Here is the most ominous statistic of them all. In my article on the looming home equity line of credit (HELOC) disaster posted here in early September (Home Equity Lines of Credit: The Next Looming Disaster?), I pointed out that there were roughly 13 million HELOCs outstanding. This HELOC madness was concentrated in California where more than 2.3 million were originated in 2005-2006 alone.
How many of these homes with HELOCs are underwater today? Roughly 98% of them, and maybe more. Equifax reported that in July 2009, the average HELOC balance nationwide for homeowners with prime first mortgages was nearly $125,000. Yet the studies which discuss how many homeowners are underwater have examined only first liens. It’s very difficult to get good data about second liens on a property.

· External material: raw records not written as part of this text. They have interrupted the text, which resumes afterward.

First-principles data

Compound & System & Functional & Remark & Result \\
\hline
Mo(110) with 8.0 F per nm² on its terrace & etch step *MoOF2 + *F → MoOF3(g) (the Mo is an adatom, and takes F from the terrace), 1.12 nm² cell & RPBE//r²SCAN+rVV10 & not checked against measurements; the open-shell product is less sure & effective activation energy E$_{a}$,eff (largest uphill climb from any state to a later one, desorption included) 1.91 eV \\
Si(100)-(2×1), with one Cl on each dimer atom & etch step (*Si)2(*SiCl)Si• + XeF2(g) → (*Si)2(*SiCl)SiF + XeF(g) (the dangling bond taking F from XeF2), 1.18 nm² cell & HSE06-D3(BJ)//r²SCAN+rVV10 with a ωB97M-V cluster correction & r2SCAN+rVV10 missed its lab check on barriers; no saddle was found; semilocal DFT tends to lower or remove radicals' barriers & largest forward energy span between any two states of the reaction profile, including desorption 0.19 eV \\
Ru(0001) bearing 8.9 terrace F per nm² & etch step *RuOF2 + *F → RuOF3(g) (the Ru is an adatom, and takes F from the terrace), in-plane supercell area: 1.01 nm2 & r²SCAN+rVV10 & not checked against measurements; the open-shell product is less sure & effective activation energy E$_{a}$,eff (largest uphill climb from any state to a later one, desorption included) 4.02 eV \\
bare monoclinic HfO2(-111) & etch step *Hf + *OH + HCl(g) → *Hf-Cl + H2O(g) (HCl turning OH into H2O; once the site has reacted with 1 HCl), 1.31 nm² cell & ωB97M-V//r²SCAN+rVV10 & not checked against measurements; a barrierless path may exist; other bonds change too & effective activation energy E$_{a}$,eff (largest uphill climb from any state to a later one, desorption included) 0.59 eV \\
subsurface N migration toward the (111) surface of Ir & absorbed N (up to 2.15 Å deep) to adsorbed, each in its lowest-energy site, 1.7 atoms/nm² & BEEF-vdW on rescaled rev-vdW-DF2 geometries & - & overall classical barrier height (ZPE excluded) 0.11 eV \\
SiO$_{2}$(101) surface (α-cristobalite) bearing 4.9 OH/nm² as single silanols & reaction O-H* + SiMe2(NMe2)2 → O-SiMe2(NMe2)* + HNMe2 (first ligand exchange), 1.63 nm² simulation cell & r²SCAN+rVV10 & this method missed its lab check on barriers; a higher saddle may lie on the way; includes a rearrangement after desorption & maximum uphill energy along the full pathway through desorption, from any state to any later one 0.52 eV \\
Si(001)-(2×1):H surface with SB steps of the nonrebonded type, bare only at the reaction site & reaction Cl* + H* → HCl(g) (recombinative desorption) at two neighbouring atoms of a step's edge (Ge-Cl and Ge-H), 4.73 nm² simulation cell & HSE06-D3(BJ)//r²SCAN+rVV10 & r2SCAN+rVV10 missed its lab check on barriers; a spin crossing wasn't calculated; a state with two lone dangling bonds may have a lower, spin-polarized form; its electronic state is in doubt; the saddle may be that of another motion & maximum uphill energy along the full pathway through desorption, from any state to any later one 2.44 eV \\
migration of the B atom deeper into Rh at its (111) surface & 1.8 × 10¹⁴ B atoms/cm², from the preferred adsorption site to the preferred site up to 2.15 Å below the surface & r²SCAN+rVV10 on rescaled rev-vdW-DF2 geometries & not checked against measurements; the slab may have a lower magnetic state & overall classical barrier height (ZPE excluded) 1.32 eV \\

compound  space group  method  enthalpy of formation [eV atom⁻¹]
Ba$_{2}$Au$_{2}$Sn intermetallic  C2/c, no. 15  r2SCAN meta-GGA  -0.79
MgZrPtAg intermetallic  F$\bar{4}$3m, no. 216  r2SCAN meta-GGA  -0.61
Cd(HF2)2  Fddd  r2SCAN meta-GGA  -2.02
Mg14AgIn  P4/mmm  r2SCAN meta-GGA  -0.03
thallium cadmium neptunium oxide (Tl$_{2}$CdNp$_{3}$O$_{12}$)  C2/m, no. 12  r2SCAN+U  -2.18
CrMnPd$_{4}$Ga$_{2}$ intermetallic  P4/mmm, no. 123  r2SCAN meta-GGA  -0.52
potassium copper cobalt fluoride (K$_{3}$Cu$_{2}$CoF$_{9}$)  P4/mmm, no. 123  r2SCAN+U  -2.48
TiNi4Pt  P6/mmm  r2SCAN meta-GGA  -0.34
CaNi5Ga7  Imm2  r2SCAN meta-GGA  -0.40
FePt3O8  P63mc  r2SCAN meta-GGA  -0.73
Cd$_{3}$IO$_{6}$  R$\bar{3}$, no. 148  r2SCAN meta-GGA  -0.92
Bi$_{2}$AlTe$_{2}$BrCl$_{4}$  C2/c, no. 15  r2SCAN+rVV10  -1.12
cesium nickel fluoride (Cs$_{2}$NiF$_{5}$)  P4/mmm, no. 123  r2SCAN+U  -2.57
sodium lithium mercury chloride (Na$_{2}$LiHgCl$_{5}$)  Cmc2$_{1}$, no. 36  r2SCAN+rVV10  -1.66
Sc$_{3}$Pd$_{5}$Zn intermetallic  P6$_{3}$/mcm, no. 193  r2SCAN meta-GGA  -0.83
potassium thallium nickel bromide (K$_{3}$Tl$_{3}$NiBr$_{8}$)  R$\bar{3}$m, no. 166  r2SCAN+U+rVV10  -1.25
zirconium gallium antimonide (Zr$_{5}$GaSb$_{2}$)  I4/mcm, no. 140  r2SCAN meta-GGA  -0.80
Mg$_{2}$Au$_{3}$Al$_{2}$ intermetallic  C2/m, no. 12  r2SCAN meta-GGA  -0.49
MnPaNSe$_{2}$  P4/nmm, no. 129  r2SCAN meta-GGA  -1.56
Y2ZnGa9  P4/mmm  r2SCAN meta-GGA  -0.30
Cs2UOCl5  I4mm  r2SCAN+U  -2.36
α-PbNi(SeO$_{3}$)$_{2}$  -  r2SCAN+U  -1.16
Y2BiO5  P21/c  r2SCAN meta-GGA  -2.77
thallium silver neptunium sulfide (TlAg$_{2}$Np$_{3}$S$_{8}$)  R3m, no. 160  r2SCAN+rVV10  -1.19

So if you’ve read that roughly 25% of all homes with a mortgage are now underwater, forget that number. If you include all second liens, It could easily be 50%. This means that in many of those major metros that have experienced the worst price collapse, more than 50% of all mortgaged properties may be seriously underwater.
The Florida Collapse: Is This Where We Are Heading?
Nowhere is the impact of the collapse in home prices more evident than in Florida. The three counties with the highest percentage of first liens either seriously delinquent or in pre-foreclosure (default) are all located in Florida. According to CoreLogic, the worst county is Miami-Dade with an incredible 25% of all mortgages in serious distress and headed for either foreclosure or short sale.